Excuse us, but we're going to get a little self-indulgent today, and we think it's justified.

Today, Bob Frisk celebrates his 50th anniversary as a full-time employee with the newspaper and we can't let that milestone pass without notice.

Frisk, our assistant managing editor for sports, is the dean of high school sports throughout the suburbs and a man of rare warmth, dedication and enthusiasm.

He's a legend in Illinois and we feel blessed to share the same space with him. Actually, he first joined the newspaper as a part-timer in high school 58 years ago, but his full-time days date back to June 26, 1958.

Half a century.

That's hard to imagine. It's a major chunk out of a person's life and we're happy to feel Frisk's devotion all those years to the Herald, but really, it is a devotion primarily to high school sports.

Frisk loves high school sports, genuinely loves it. He loves the character-building of it and its genuineness. And he loves the people in it, the athletes and the coaches and the athletic directors and his colleagues along press row.

And he loves the positive nature of it. For years, he has taught his sportswriters that the young people playing the games are still kids, for the most part, and that we need to focus on the touchdowns rather than the fumbles, the heroes rather than the goats.

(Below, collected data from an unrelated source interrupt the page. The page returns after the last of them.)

Computed values

[rVV10] hafnium trisulfide (HfS3) (space group P21/m), cadmium-on-sulfur substitution (CdS) (site 3 of 3), 1-in-24 replacement (remark: doubtful: the moment doesn't fit the electron count, so bands are partly filled on this k-mesh): net spin moment of the cell = 0.660 μB, largest spin moment on one atom = 0.052 μB
[DFT (LDA)] In4AuPd (space group P4/mmm), neutral gold antisite on the palladium site (AuPd), 24-atom cell, μ_i = μ_i(pure element) (remark: doubtful: it includes the strain energy of another functional's geometry): formation energy = 0.5 eV
[vdW-DF3-opt2] Zn3Ca2Sr (space group P4/mmm), (110) facet, 5.2 Å thin film (remark: doubtful: it includes the strain energy of another functional's geometry): surface energy = 0.7 J/m²
[HISS+SOC] RhSnTe (space group P21/c), (110) surface, 8.8 Å film (remark: doubtful: it includes the strain energy of another functional's geometry): surface energy = 1.2 J/m²
[DFT-r2SCAN] ZnNi6Ta (space group P-6m2), neutral vacancy on the nickel sublattice (VNi) (site 1 of 2), supercell size: 24 atoms: mean outward shift of the defect site's first shell of neighbours = -0.021 Å, largest shift of a host atom = 0.117 Å
[DFT-r2SCAN] Mo2Ge3 (space group C2/m): volume = 17 Å³ per atom
[r²SCAN+rVV10] Na2Li2IrO4 (space group C2/m), (001) surface, 6.0 Å film: work function = 2.6 eV
[MS1] β-Mn-type Al2Mo3C, cadmium-on-aluminum substitution (CdAl), 1-in-8 replacement: density of states within about 0.4 eV of the Fermi level = 0.602 states/eV per atom
[DFT-r2SCAN] SnNi2Zr (space group P63/mmc), (10-10) facet, 3.7 Å thin film: surface energy = 2.3 J/m²
[DFT-PBEsol] BiK2Rb (space group Fm-3m), barium-on-rubidium substitution (BaRb), 1-in-8 replacement (remark: doubtful: the moment doesn't fit the electron count, so bands are partly filled on this k-mesh): net spin moment of the cell = 0.750 μB, largest spin moment on one atom = 0.092 μB
[r²SCAN+SOC] Hf2Ge (space group I4/mcm), beryllium-on-germanium substitution (BeGe), 1-in-8 replacement (remark: doubtful: it includes the strain energy of another functional's geometry): substitution energy = 1.7 eV
[PBEsol+D3(BJ)] Cs2KInCl6 (space group Fm-3m), (110) surface, 11.5 Å film: ionization potential = 6.5 eV
[DFT-PBEsol] GaNiTi (space group P-62m), (10-10) facet, 11.6 Å thin film: work function = 4.3 eV
[DFT-HSE06] Mg2C3 (space group C2/m), (100) surface, 18.6 Å film: calculated smallest direct gap = 1.988 eV
[RS-DDH] Lu2GeSiO7 (space group Cm), neutral Lu vacancy, 33-atom cell: calculated widest gap near the Fermi level = 4.067 eV, calculated gap between filled and empty levels = 2.846 eV, net spin moment of the cell = 3 μB, largest spin moment on one atom = 0.712 μB
[rVV10] Mo4S7Te (space group Cm), neutral vacancy on the molybdenum sublattice (VMo) (site 2 of 4), 24-atom cell, μ_i = μ_i(pure element): formation energy = 4.5 eV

Certainly, Frisk has taught that when you look for heroes, you'll find plenty of them -- a lesson about life all of us would do well to remember.

A lot changes in half a century, both good and bad.

A half century ago, Dwight Eisenhower was in the White House; the Cold War raged; television was primarily black-and-white, came over the air and watched its language; O'Hare International Airport was called O'Hare Field and was a distant second fiddle to Midway Airport; Woodfield Shopping Center was prairie land and farms; and the Daily Herald wasn't anywhere near daily and far from big picture, too.

Nobody owned a computer or an iPod or text messaged. The Internet didn't exist.

Newspaper stories were typed, not keyboarded, with a couple of sheets of carbon paper sandwiched between the pages to make sure there were enough copies of the story for the editor, reporter and files. Pictures were taken in film and then printed black-and-white in darkrooms that left developer scent on the photographers when they went home at night.

A lot changes in half a century, both good and bad.

But Bob Frisk's enthusiasm for high school sports hasn't changed over that time.

And his positive underlying message to search out the heroes has remained the same, too.

To us, and to countless prep fans and readers, he's one of them.